Robusta tracks an overall commodity rally from positive economic data and a weak dollar, rising above Tuesday's multi-year peaks. Liffe May cocoa closes 26 pounds higher at 2,173 pounds a tonne, below its six-month peak of 2,269 pounds a tonne, also boosted by a rise in the commodity complex. Market focus remains on developments in top grower Ivory Coast.
Category five Cyclone Yasi slammed into north-east Australia on Wednesday, threatening to flatten cane in the country's top sugar-growing region, damage farming infrastructure, and hit the top two sugar ports, with potential losses of A$500 million, a sugar industry group said on Wednesday.
Sterling Smith, senior analyst at brokerage Country Hedging Inc in St. Paul, Minnesota, said the cyclone in Australia was exacerbating a sugar market already driven higher by uncertainty about sugar exports from India and how much sweetener Brazil will divert into ethanol production.
"That means (with all these factors) supplies will be extremely tight," Smith said. "We're creating a perfect storm of bullishness." Sergey Gudoshnikov, senior economist with the International Sugar Organisation (ISO), said Australia's cyclone was supporting the surge in sugar futures, but it was unlikely to hurt the actual sugar crop. "The major damage brought by cyclones is to infrastructure - terminals, factories, bridges, roads - rather than to the cane itself," he said.
Coffee prices were firm with arabica coffee climbing to a fresh 13-1/2 year high while robusta touched its highest in 2-1/4 years. "The trouble is there's a shortage of better quality beans and funds are long," a London-based broker said, referring to the arabica market. Colombia, the world's top producer of high quality beans, has had two consecutive lower-than-normal crops, boosting coffee prices in recent months.
Cocoa futures firmed as dealers continued to weigh the impact Ivory Coast's month-long cocoa export ban could have on global supplies.
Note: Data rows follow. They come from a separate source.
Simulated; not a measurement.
{"formula": "LaCe2AcN4", "space_group": "P2/m", "property": "orbital make-up of the electronic states", "method": {"name": "r²SCAN, with Löwdin's projections of the states", "program": "our DFT code", "known_error": "In our tests on 61 crystals, our DFT code and VASP agreed within 0.05 eV on a centre and 1 point on a share nine times in ten, but another choice of orbitals often changes a share by 10 to 60% of itself, and typically moves a centre by 0.1 eV, or by 0.3 for an early metal's d and 0.7 for a metal's p."}, "notes": ["Our DFT code projects the states on free atoms' orbitals, made orthogonal by Löwdin's method, and our own script averages over energy, so counts and shares are approximate.", "A shell's centre is the mean energy of the middle 80% of its filled states, over all its element's atoms, and its marks are the means around their 10% and 90% points. Its count includes its share of the bonds, so a formally empty shell has one too.", "What a shell has below the lowest energy that is counted, as in the 2s bands of N, O and F, is left out, so its count can be short.", "Energies are from the Fermi level, and states are counted down to −12 eV. A shell may have gaps between its marks, so its centre is a mean and needn't be a level. Weight in a distant band can pull a mark far out, and the centre too.", "Densities of states are of both spins, and are converged to about 5%, except beside narrow peaks and in dips. Those at the Fermi level are averaged over about 0.1 eV, so beside a steep edge they take in its tail.", "The rest of the states lies in shells that aren't named, such as most elements' outer s, or in no orbital, as between the atoms. Most metals' empty p shells aren't projected on, so their neighbours' counts and shares take in part of that weight.", "The d shells of La, Ce and Ac are wide enough to take in part of the neighbours' states, so their weight in the filled states and at the Fermi level can be too high.", "The f shell of La is empty in the free atom, so its count is mixed in from other states, and its weight in the filled states and at the Fermi level depends much on the projection.", "The f shell of Ac is empty in the free atom, so its count is mixed in from other states, and its weight in the filled states and at the Fermi level depends much on the projection.", "These states are calculated without spin–orbit coupling, which would split Ce 4f.", "The remaining notes are on the crystal's structure and ground state.", "r²SCAN leaves the 4f electron of trivalent Ce at the Fermi level, which can make an insulator a metal. A partly filled 4f shell has several states in r²SCAN, and a calculation can end in one that is up to 0.1 eV per atom above the lowest.", "r²SCAN can give a metal moments that are too large, or that the real one lacks, and can choose the wrong order."], "caution": "The crystal's structure or ground state is in some doubt; see the notes after the results.", "values": {"filled_shells": {"La 5d": {"electrons_per_atom": 1.5, "centre_eV": -2.41, "lower_mark_eV": -3.6, "upper_mark_eV": -0.4}, "La 4f": {"electrons_per_atom": 0.2, "centre_eV": -2.29, "lower_mark_eV": -3.3, "upper_mark_eV": -1.0}, "Ce 5d": {"electrons_per_atom": 1.6, "centre_eV": -2.68, "lower_mark_eV": -3.7, "upper_mark_eV": -1.0}, "Ce 4f": {"electrons_per_atom": 1.0, "centre_eV": -1.05, "lower_mark_eV": -2.7, "upper_mark_eV": -0.1}, "Ac 6d": {"electrons_per_atom": 1.4, "centre_eV": -2.4, "lower_mark_eV": -3.7, "upper_mark_eV": -0.4}, "Ac 5f": {"electrons_per_atom": 0.3, "centre_eV": -2.52, "lower_mark_eV": -3.6, "upper_mark_eV": -1.2}, "N 2p": {"electrons_per_atom": 3.9, "centre_eV": -2.53, "lower_mark_eV": -3.5, "upper_mark_eV": -1.6}}, "states_at_the_fermi_level_per_eV_per_atom": 0.59, "mean_states_per_eV_per_atom_in_ranges_from_the_fermi_level": {"−1.5 to 0 eV": 0.26, "−0.3 to 0 eV": 0.59, "0 to 0.3 eV": 0.6, "0 to 1.5 eV": 2.06}, "shares_at_the_fermi_level_percent": {"Ce 4f": 69, "La 5d": 9, "Ac 6d": 8, "Ce 5d": 8, "N 2p": 3, "Ac 5f": 1, "La 4f": 1, "the rest": 1}, "states_at_the_fermi_level_per_eV_per_atom_of_its_element": {"La 5d": 0.43, "La 4f": 0.041, "Ce 5d": 0.19, "Ce 4f": 1.63, "Ac 6d": 0.39, "Ac 5f": 0.043, "N 2p": 0.032}}, "structure": {"cell": {"a": 6.391, "b": 3.687, "c": 6.434, "beta": 109.33}, "sites": [["La", "1a", 0, 0, 0], ["Ce", "1f", 0, 0.5, 0.5], ["Ce", "1g", 0.5, 0, 0.5], ["Ac", "1e", 0.5, 0.5, 0], ["N", "2m", 0.2353, 0, 0.7238], ["N", "2n", 0.251, 0.5, 0.2707]], "relaxed_in": "r²SCAN", "starting_structure": "a calculated one from the Alexandria database"}, "ground_state": {"method": "r²SCAN", "program": "our DFT code", "energy_above_hull_meV_per_atom": 18, "magnetic_order": "antiferromagnetic", "kind_of_order_is_decided_in_this_method": false}, "notes_on_the_results": {"notes": ["Within 1.5 eV of the Fermi level the density of states, per eV and atom and averaged over about 0.1 eV, is highest (3.91) at +0.95 eV. It stays above half of that from +0.68 to +1.43 eV. Within 1.5 eV of the Fermi level it is lowest (0.026) at −0.95 eV.", "The remaining notes are on the crystal's structure and ground state.", "The magnetic order is undecided, since the lowest states are too close to rank with confidence."]}, "run_times": {"this_property": ["Our DFT code, r²SCAN single point with density of states (16 atoms, 180 k-points, 1,188-point k-mesh for the density of states, spin-polarised): 3.0 min on 16 vCPUs (Intel Xeon)."]}}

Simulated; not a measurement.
{"formula": "Ag3Ga5", "space_group": "Pmm2", "property": "relaxed structure and formation energy", "method": {"name": "r²SCAN", "program": "dft", "known_error": "On alloys and other crystals with few anions or none in our tests, it missed measured formation enthalpies by 0.05 eV per atom and volumes by 1.5% on average. Its competing phases and elements may have used any of our builds. Put on one zero, their energies agreed within 0.13 meV per atom in nine of ten, but about one magnetic run in fifty ended in another state."}, "notes": ["The hull is built from a list of measured and predicted phases of these elements, in the same method. Most of those were relaxed by a learned potential and then loosely by DFT, which in a few left the potential's cell as it was.", "In our tests the cohesive energies of 22 transition metals missed by 0.4 eV per atom on average, and a compound carries its elements' errors in proportion.", "The states at the Fermi level are averaged over about 0.1 eV.", "A label such as Ag1 counts that element's sites, in the structure's order.", "The formation energy is relative to fcc Ag and α-Ga.", "Our list of phases has no other structure of this formula, so none was compared."], "structure": {"cell": {"a": 2.912, "b": 5.754, "c": 8.262}, "sites": [["Ag", "1a", 0, 0, 0], ["Ag", "2h", 0.5, 0.2482, 0.2558], ["Ga", "1a", 0, 0, 0.5064], ["Ga", "1b", 0, 0.5, 0.0161], ["Ga", "1b", 0, 0.5, 0.5018], ["Ga", "2h", 0.5, 0.255, 0.7589]], "relaxed_in": "r²SCAN", "before_relaxation": {"source": "a calculated one from the Alexandria database", "space_group": "Pmm2", "cell": {"a": 2.851, "b": 6.227, "c": 8.155}, "sites": [["Ag", "1a", 0, 0, 0], ["Ag", "2h", 0.5, 0.2449, 0.2587], ["Ga", "1a", 0, 0, 0.5079], ["Ga", "1b", 0, 0.5, 0.0191], ["Ga", "1b", 0, 0.5, 0.5062], ["Ga", "2h", 0.5, 0.2506, 0.7596]]}}, "values": {"formation_energy_eV_per_atom": 0.09, "energy_above_hull_meV_per_atom": 97, "cohesive_energy_eV_per_atom": 2.76, "band_gap_eV": 0.0, "states_at_fermi_level_per_eV_per_atom": 0.31, "unenhanced_sommerfeld_coefficient_mJ_per_K2_per_mol_of_atoms": 0.74, "density_g_per_cm3": 8.06, "volume_Å3_per_atom": 17.3, "magnetic_order": "none", "dimensions_of_bonding": 3, "is_polar": true, "nearest_neighbours_Å": {"Ga–Ga": 2.82, "Ag–Ga": 2.85}, "neighbours": {"Ag1": "6 Ga (4 at 2.87 and 2 at 2.88 Å) and 6 Ag (2 at 2.91 and 4 at 2.94 Å) [cuboctahedron]", "Ag2": "6 Ga (2 at 2.85, 2 at 2.89 and 2 at 2.91 Å) and 6 Ag at 2.86 to 2.94 Å [cuboctahedron]", "Ga1": "8 Ga (2 at 2.88, 2 at 2.91 and 4 at 2.94 Å) and 4 Ag at 2.91 Å [cuboctahedron]", "Ga2": "6 Ag (4 at 2.85 and 2 at 2.88 Å) and 6 Ga (2 at 2.91 and 4 at 2.94 Å) [cuboctahedron]", "Ga3": "8 Ga (2 at 2.88, 2 at 2.91 and 4 at 2.94 Å) and 4 Ag at 2.89 Å [cuboctahedron]", "Ga4": "10 Ga at 2.82 to 2.94 Å and 2 Ag at 2.87 Å [cuboctahedron]"}, "lowest_mixture_of_other_formulas": [{"formula": "Ag3Ga", "space_group": "R3", "share_of_atoms": 0.5, "formation_energy_eV_per_atom": -0.014, "structure_is_by_analogy": true}, {"formula": "Ga", "share_of_atoms": 0.5}], "energy_above_that_mixture_meV_per_atom": 97}, "notes_on_the_results": {"notes": ["DFT reaches this structure both by itself and after a learned potential has taken the relaxation's first steps. No distortion of lower symmetry was looked for, except any that an order of spins or orbitals brings, so the crystal may be unstable against one.", "The relaxed crystal is itself among the listed phases, one from Alexandria.", "No lower state came from starting with parallel spins."]}, "run_times": {"relaxation_and_ground_state": ["The learned potential PET-MAD, first guess at the structure, which DFT may not use (8 atoms): 9 s on 4 vCPUs (AMD EPYC).", "r²SCAN single point, 5 runs (8 atoms): from 12 s (240 k-points, light settings) to 25 s (240 k-points, spin-polarised, light settings) on 4 vCPUs (AMD EPYC), summing to 95 s.", "r²SCAN relaxation, 4 runs (8 atoms): from 16 s (270 k-points, 10 steps) to 46 s (672 k-points, 13 steps) on 16 vCPUs (AMD EPYC), summing to 95 s.", "r²SCAN relaxation (8 atoms, 120 k-points, 5 steps): 16 s on 4 vCPUs (AMD EPYC).", "r²SCAN single point with band energies (8 atoms, 336 k-points, bands at 294 k-points): 20 s on 16 vCPUs (AMD EPYC).", "Together these used 39 vCPU-minutes."]}}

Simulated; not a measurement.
{"formula": "LaNb3O9", "space_group": "C2/m", "property": "surface energy and band edges", "of": {"face": "(0 0 1)", "termination": "half a plane of O, with Nb at 1.85 Å beneath it as cut"}, "method": {"name": "r²SCAN on a slab", "program": "dft"}, "notes": ["The cut leaves half of one plane on each side, and a face that ends in a whole plane can have very different values.", "The cut breaks 6.5 Nb–O (1.91 to 1.96 Å) bonds per nm², for the two new faces together.", "The slab is bare and stoichiometric. A learned potential (PET-OMat) chose its cut and starting positions, from which r²SCAN relaxed it, with its middle held.", "The remaining notes are on the crystal's structure and ground state.", "The gap in r²SCAN is typically 20 to 30% too narrow, by our tests."], "caution": "Some of these results are doubtful; see the notes after them.", "values": {"surface_energy_J_per_m2": null, "ionisation_energy_eV": null, "electron_affinity_eV": null}, "structure": {"cell": {"a": 16.696, "b": 5.537, "c": 9.747, "beta": 125.32}, "sites": [["La", "4i", 0.1695, 0, 0.0001], ["Nb", "4i", 0.0885, 0, 0.2489], ["Nb", "4i", 0.2412, 0, 0.7294], ["Nb", "4i", 0.4287, 0, 0.2601], ["O", "2a", 0, 0, 0], ["O", "2d", 0, 0.5, 0.5], ["O", "4i", 0.166, 0, 0.4947], ["O", "4i", 0.324, 0, 0.0041], ["O", "8j", 0.0093, 0.2386, 0.7679], ["O", "8j", 0.1641, 0.2432, 0.2298], ["O", "8j", 0.1734, 0.2488, 0.768]], "relaxed_in": "r²SCAN", "starting_structure": "a calculated one from the Materials Project", "slab": {"atoms": 156, "thickness_A": 23.9, "surface_cell": {"a": 8.79, "b": 11.07, "gamma": 71.7}}}, "ground_state": {"method": "r²SCAN", "program": "dft", "energy_above_hull_meV_per_atom": 26, "magnetic_order": "none"}, "notes_on_the_results": {"notes": ["More than 3.5 Å below the face, neighbouring atoms move 0.6 Å against each other as the slab relaxes, so it may no longer be a piece of this crystal. So its figures are unreliable, and none is given as a value.", "The remaining notes are on the crystal's structure and ground state.", "The crystal lies 26 meV per atom above another structure of this formula, one from Alexandria in space group P2_1/m."], "on_the_method": {"known_error": "None applies, since it gives no value."}}, "run_times": {"this_property": ["The learned potential PET-OMat, first guess at the structure, which DFT may not use (26 atoms): 12 s on 4 vCPUs (AMD EPYC).", "The learned potential PET-OMat, screening and relaxations of candidate slabs, 4 runs (at most 128 atoms): from 2.5 min (1 face) to 17 min (16 faces) on 16 vCPUs (AMD EPYC), summing to 26 min.", "r²SCAN relaxation in a fixed cell, 3 runs (4 k-points, cell with vacuum): from 64 s (78 atoms, 14 steps) to 2.6 min (104 atoms, 10 steps) on 16 vCPUs, summing to 5.4 min.", "r²SCAN single point, 5 runs: from 13 s (26 atoms, 45 k-points) to 92 s (104 atoms, 6 k-points, cell with vacuum) on 4 vCPUs, summing to 3.9 min.", "r²SCAN single point (78 atoms, 9 k-points, cell with vacuum): 2.0 min on 16 vCPUs (Intel Xeon).", "r²SCAN relaxation in a fixed cell, 4 runs (4 k-points, cell with vacuum): from 2.2 min (104 atoms, 8 steps) to 5.7 min (156 atoms, 15 steps) on 16 vCPUs (Intel Xeon), summing to 13 min.", "r²SCAN single point, 6 runs (cell with vacuum): from 36 s (78 atoms, 4 k-points) to 2.4 min (130 atoms, 9 k-points) on 16 vCPUs (Intel Xeon), summing to 8.9 min.", "r²SCAN single point with band energies, 3 runs (cell with vacuum): from 3.5 min (104 atoms, 9 k-points, bands at 20 k-points) to 5.7 min (130 atoms, 9 k-points, bands at 20 k-points) on 16 vCPUs (Intel Xeon), summing to 15 min.", "r²SCAN single point with band energies, 2 runs (26 atoms, bands at 1 k-point): 20 s (36 k-points) and 20 s (30 k-points) on 4 vCPUs (Intel Xeon).", "HSE06 single point with band energies (26 atoms, 36 k-points, bands at 4 k-points): 97 s on 16 vCPUs (Intel Xeon).", "HSE06 single point (78 atoms, 4 k-points, cell with vacuum): 95 s on 16 vCPUs (AMD EPYC).", "Together these used 20 vCPU-hours.", "These runs were for 4 cuts of its faces together."]}}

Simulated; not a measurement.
{"formula": "C34H20F4O2", "space_group": "P-1", "property": "relaxed structure and formation energy", "method": {"name": "r²SCAN+rVV10", "program": "dft", "known_error": "On molecular and organic crystals with hydrogen in our tests, none with a Hubbard U, it put 14 formation energies 0.1 eV per atom below their measured enthalpies, and made volumes 5% too small, on average. Its competing phases and elements may have used any of our builds. Put on one zero, their energies agreed within 0.13 meV per atom in nine of ten, but about one magnetic run in fifty ended in another state."}, "notes": ["The hull is built from a list of measured and predicted phases of these elements, in the same method. Most of those were relaxed by a learned potential and then loosely by DFT, which in a few left the potential's cell as it was.", "The formation energy leaves out zero-point energy, which matters with so much hydrogen.", "The cohesive energy is relative to free atoms, and not to free molecules.", "An organic compound can lie far above the hull and still keep, since its bonds change only over high barriers.", "The groups are judged by their atoms' distances, and leave out bonds to metals.", "A label such as C1 counts that element's sites, in the structure's order.", "The formation energy is relative to graphite, H₂ molecules, O₂ molecules and F₂ molecules.", "Our list of phases has no other structure of this formula, so none was compared."], "caution": "Some of these results are doubtful; see the notes after them.", "structure": {"cell": {"a": 6.023, "b": 9.164, "c": 11.481, "alpha": 65.84, "beta": 87.04, "gamma": 88.38}, "sites": [["C", "2i", 0.0204, 0.2217, 0.4009], ["C", "2i", 0.0277, 0.1363, 0.2262], ["C", "2i", 0.0413, 0.6028, 0.1497], ["C", "2i", 0.0735, 0.6801, 0.2306], ["C", "2i", 0.0808, 0.3432, 0.6614], ["C", "2i", 0.129, 0.2084, 0.2944], ["C", "2i", 0.128, 0.2941, 0.4747], ["C", "2i", 0.1854, 0.9222, 0.7349], ["C", "2i", 0.1968, 0.8365, 0.5649], ["C", "2i", 0.1973, 0.6126, 0.054], ["C", "2i", 0.2661, 0.7719, 0.21], ["C", "2i", 0.2703, 0.429, 0.6307], ["C", "2i", 0.3008, 0.9083, 0.6329], ["C", "2i", 0.3182, 0.3794, 0.441], ["C", "2i", 0.3863, 0.7023, 0.0385], ["C", "2i", 0.4038, 0.4537, 0.5174], ["C", "2i", 0.4232, 0.7838, 0.1136], ["H", "2i", 0.1042, 0.4703, 0.8362], ["H", "2i", 0.1118, 0.1247, 0.1448], ["H", "2i", 0.1768, 0.5498, 0.9935], ["H", "2i", 0.2849, 0.8244, 0.4847], ["H", "2i", 0.2958, 0.2535, 0.2642], ["H", "2i", 0.2959, 0.832, 0.2714], ["H", "2i", 0.3174, 0.4823, 0.6938], ["H", "2i", 0.3995, 0.3958, 0.3504], ["H", "2i", 0.4681, 0.9542, 0.6071], ["H", "2i", 0.4268, 0.1473, 0.9016], ["O", "2i", 0.0091, 0.2714, 0.586], ["F", "2i", 0.2836, 0.9966, 0.7985], ["F", "2i", 0.4596, 0.2906, 0.0537]], "relaxed_in": "r²SCAN+rVV10", "before_relaxation": {"source": "a measured one from the Crystallography Open Database", "space_group": "P-1", "cell": {"a": 6.081, "b": 9.267, "c": 11.625, "alpha": 67.83, "beta": 86.28, "gamma": 88.6}, "sites": [["C", "2i", 0.0256, 0.2203, 0.4008], ["C", "2i", 0.0327, 0.1333, 0.2276], ["C", "2i", 0.0418, 0.6034, 0.1509], ["C", "2i", 0.0748, 0.6761, 0.2343], ["C", "2i", 0.0826, 0.3481, 0.6579], ["C", "2i", 0.1333, 0.2064, 0.2946], ["C", "2i", 0.1328, 0.2957, 0.4724], ["C", "2i", 0.1762, 0.9247, 0.7339], ["C", "2i", 0.1886, 0.8383, 0.5655], ["C", "2i", 0.1948, 0.6164, 0.0544], ["C", "2i", 0.2644, 0.7649, 0.2155], ["C", "2i", 0.2687, 0.4316, 0.6288], ["C", "2i", 0.2908, 0.9115, 0.6325], ["C", "2i", 0.3187, 0.3799, 0.4404], ["C", "2i", 0.3792, 0.7038, 0.041], ["C", "2i", 0.4054, 0.4553, 0.5162], ["C", "2i", 0.4193, 0.7802, 0.1182], ["H", "2i", 0.0882, 0.456, 0.8391], ["H", "2i", 0.107, 0.1235, 0.1565], ["H", "2i", 0.1723, 0.5659, 0.9986], ["H", "2i", 0.266, 0.8279, 0.4954], ["H", "2i", 0.2774, 0.2479, 0.2684], ["H", "2i", 0.2888, 0.8164, 0.2704], ["H", "2i", 0.3134, 0.4772, 0.6843], ["H", "2i", 0.3973, 0.3903, 0.3644], ["H", "2i", 0.4363, 0.9515, 0.6087], ["H", "2i", 0.4517, 0.1586, 0.8944], ["O", "2i", 0.0097, 0.2746, 0.5832], ["F", "2i", 0.2742, 0.9986, 0.7984], ["F", "2i", 0.4659, 0.2858, 0.0534]]}}, "values": {"formation_energy_eV_per_atom": -0.15, "energy_above_hull_meV_per_atom": 255, "cohesive_energy_eV_per_atom": 5.45, "band_gap_eV": 1.16, "gap_is_direct": true, "least_direct_gap_eV": 1.16, "density_g_per_cm3": 1.54, "volume_Å3_per_atom": 9.62, "magnetic_order": "none", "covalent_groups_of_non_metals_per_formula_unit": {"C34H20F4O2": 1}, "dimensions_of_bonding": 0, "is_polar": false, "nearest_neighbours_Å": {"C–H": 1.08, "C–C": 1.35, "C–F": 1.35, "C–O": 1.37}, "neighbours": {"C1, C4 and C16": "3 C at 1.40 to 1.46 Å", "C2, C3, C6, C9, C10, C11, C12, C13, C14 and C17": "1 H at 1.08 Å and 2 C at 1.35 to 1.43 Å (C–C–C 118 to 122°)", "C5 and C7": "2 C at 1.35 to 1.46 Å and 1 O at 1.37 Å", "C8 and C15": "1 F at 1.35 Å and 2 C at 1.38 to 1.39 Å", "H1, H2, H3, H4, H5, H6, H7, H8, H9 and H10": "1 C at 1.08 Å", "O": "2 C at 1.37 Å (119° apart)", "F1 and F2": "1 C at 1.35 Å"}, "lowest_mixture_of_other_formulas": [{"formula": "C", "share_of_atoms": 0.517}, {"formula": "CH4", "space_group": "I-43m", "share_of_atoms": 0.25, "formation_energy_eV_per_atom": -0.258, "structure_is_from": "the Materials Project"}, {"formula": "(H3O)(HF)F", "space_group": "P2_1/c", "share_of_atoms": 0.233, "formation_energy_eV_per_atom": -1.46, "structure_is_from": "the Materials Project"}], "energy_above_that_mixture_meV_per_atom": 255}, "measured": ["Measured at 93 K: a = 6.081 Å, b = 9.267 Å, c = 11.625 Å, α = 67.83°, β = 86.28° and γ = 88.60° (Bolag et al., Chemistry of Materials, 2009; COD 4001062). The relaxed volume is 4.6% smaller. In the measured cell, the relaxed fractional coordinates put every atom but H within 0.08 Å of its measured place, and every H within 0.20 Å. A measured place of H is often rough, above all where it was found with X-rays, which hardly see H and put it too near the atom that it is bonded to.", "Measured: volume 10.09 Å³/atom (93 K, diffraction)."], "notes_on_the_results": {"notes": ["DFT reaches this structure both by itself and after a learned potential has taken the relaxation's first steps. No distortion of lower symmetry was looked for, except any that an order of spins or orbitals brings, so the crystal may be unstable against one.", "The strongest bonds, judged by their lengths, form separate C₃₄H₂₀O₂F₄ groups, and the shortest contact between those is H–H at 2.27 Å. Between atoms other than H it is F–F at 2.93 Å.", "No moments survive from a start with parallel spins.", "The band gap is direct, at the zone-boundary point k = (0, 0.5, 0.5). The valence bands are as high at the zone-boundary point k = (0, 0, 0.5), to within 0.01 eV. The conduction bands are as low at the zone-boundary point k = (0, 0.5, 0), to within 0.01 eV. Here k is in the reciprocal axes of the conventional cell.", "In our tests on crystals of molecules, so narrow a gap in r²SCAN+rVV10 was typically 25 to 40% narrower than HSE06's, which may itself be too narrow."]}, "run_times": {"relaxation_and_ground_state": ["The learned potential PET-MAD, first guess at the structure, which DFT may not use (60 atoms): 77 s on 4 vCPUs (AMD EPYC).", "r²SCAN+rVV10 single point, 2 runs (60 atoms, spin-polarised): 19 s (16 k-points) and 24 s (24 k-points) on 16 vCPUs (Intel Xeon).", "r²SCAN+rVV10 relaxation, 4 runs (60 atoms): from 18 s (24 k-points, 2 steps) to 69 s (16 k-points, 15 steps) on 16 vCPUs (Intel Xeon), summing to 2.5 min.", "r²SCAN+rVV10 single point with band energies, 2 runs (60 atoms, 24 k-points): 11 s (bands at 22 k-points) and 20 s (bands at 85 k-points) on 16 vCPUs.", "Together these used 66 vCPU-minutes."]}}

Cocoa prices have rallied in response to the export ban called by Ivory Coast presidential claimant Alassane Ouattara on January 23, aimed to starve tax revenues from his rival for the presidency, Laurent Gbagbo.
"Nobody's going to rush away from cocoa right now in case it all goes badly wrong," said Gary Mead, analyst with VM Group in London. "But nobody's going to put more money on the table, because the fundamentals are all right. It's all about political risk."